Quality an ‘urgent concern’ as study reveals significant growth of private sector worldwide
One in three students globally is enrolled in private higher education institutions, according to research that reveals the huge growth and wide reach of private providers.
The analysis, the first study based on comprehensive data on the size and shape of private higher education internationally, finds that private institutions have 56.7 million students on their books, or 32.9 per cent of the world’s enrolment.
While the US has historically towered over the rest of the world in terms of the size of its private sector, the proportion of students in the country in private higher education stands at 27.5 per cent, lower than the global average, and it now accounts for only a tenth of global private enrolment.
Private universities’ share of enrolments is highest in Latin America (48.8 per cent) and Asia (42.1 per cent), but the sector is far from limited to a small number of countries: 97.6 per cent of the world’s total tertiary enrolment is in higher education systems with “dual-sector provision”, and in all regions at least 10 per cent of students are in the private sector, according to the research.

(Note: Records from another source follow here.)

A fitted model's guesses for real and hypothetical materials (not calculations):

With ML-HSE06 + SOC, we obtain for the In<sub>0.5</sub>Al<sub>0.5</sub>As–In<sub>0.3125</sub>Al<sub>0.6875</sub>As<sub>0.3125</sub>Sb<sub>0.6875</sub> heterointerface, pseudomorphic on GaAs(001) (remark: this method failed a lab check) a barrier height for holes going from In<sub>0.5</sub>Al<sub>0.5</sub>As to In<sub>0.3125</sub>Al<sub>0.6875</sub>As<sub>0.3125</sub>Sb<sub>0.6875</sub> of -0.84 eV.

Calculations on the Al<sub>0.25</sub>Ga<sub>0.75</sub>As<sub>0.625</sub>P<sub>0.375</sub>–AlAs<sub>0.625</sub>P<sub>0.375</sub> heterointerface, pseudomorphic on GaAs(001) with ML-HSE06 + SOC (remark: this method failed a lab check) yield a barrier height for holes going from Al<sub>0.25</sub>Ga<sub>0.75</sub>As<sub>0.625</sub>P<sub>0.375</sub> to AlAs<sub>0.625</sub>P<sub>0.375</sub> of 0.45 eV.

With ML-HSE06 + SOC, we obtain for Ge/Si0.875Ge0.125 on GaAs(001) (remark: this method failed a lab check) a barrier height for holes going from Ge to Si<sub>0.875</sub>Ge<sub>0.125</sub> of 0.54 eV.

With ML-HSE06 + SOC, we obtain for the GaAs–In<sub>0.1875</sub>Ga<sub>0.8125</sub>As<sub>0.8125</sub>P<sub>0.1875</sub> heterointerface, pseudomorphic on Si<sub>0.5</sub>Ge<sub>0.5</sub>(001) (remark: this method failed a lab check) a barrier height for holes going from GaAs to In<sub>0.1875</sub>Ga<sub>0.8125</sub>As<sub>0.8125</sub>P<sub>0.1875</sub> of 0.02 eV.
Estimates, from a fitted model

# ML-estimated volume per atom [Å³/atom]; ML-estimated modulus of elasticity [GPa]
Cs$_2$CrC$_5$N$_6$O: 20.3 26.4
Rb$_2$HClO: 23.9 21.0
AgCa$_7$Ti$_3$O$_{12}$F$_3$: 12.96 125
Cd$_2$CO$_3$F$_2$: 12.10 72
FeMoBr$_6$: 27.7 23.5
Ba$_3$Ti$_3$O (Fd$\bar{3}$m): 30.4 37.4
Mn2AlS4N4: 18.71 50
RbGaI4: 43.9 13.3
Rb$_2$CuI$_2$Br$_2$: 37.1 14.9
InH$_6$S$_2$NO$_9$: 10.18 35.3
CaBePO$_4$I (P1): 15.43 75
NaTe$_{0.08}$S$_{1.92}$: 23.4 26.1
SrAl$_{0.5}$B$_{1.5}$H$_2$: 12.40 111
C1 Mn3 O11 Rb2 V2: 14.42 70
K$_3$Tb$_{10}$C$_4$Cl$_{21}$: 24.8 42.4
TbCa3(OH)6Cl3: 12.83 64
H$_{14}$Pb$_{21}$Br$_{16}$O$_{20}$: 20.0 28.5
BaP2NiO7: 12.75 94
Ni$_4$As$_2$H$_6$WO$_{15}$: 9.87 109
ZnPH5GeNO3: 11.21 42.5
SmAlPt: 20.1 94
BaSm0.97Ga0.03CuS3: 23.5 77
LuAgSe$_2$: 24.1 63
Li$_2$NiH$_2$Ge$_4$N$_4$O: 12.52 95
BaPH$_7$C$_3$NO$_5$: 10.47 29.5
Er$_4$Li$_5$Ge$_4$O$_{16}$F: 11.78 135
SiAg6WO8: 13.97 62
HoGa3Cl12: 29.4 14.8
NiLaSeO$_5$F: 12.74 115
CaSeSr: 31.8 51
Cl$_{18}$CsLuMn$_6$: 26.0 23.5
Cd$_3$SiWS$_2$O$_{12}$: 13.74 64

The research draws on a dataset developed by the Program for Research on Private Higher Education, a global scholarly network founded by Daniel Levy, distinguished professor in the School of Education at the State University of New York Albany. The data cover 192 countries and were sourced primarily from the Institute of Statistics at the UNESCO.
Of the 179 countries showing enrolment by sector, only 10 nations appear to have no private higher education, according to the analysis.
Compared with the higher figures for Latin America and Asia, private providers account for less than a sixth of total higher education enrolment in Canada, Australia and New Zealand (10.1 per cent) and Europe (14.9) per cent.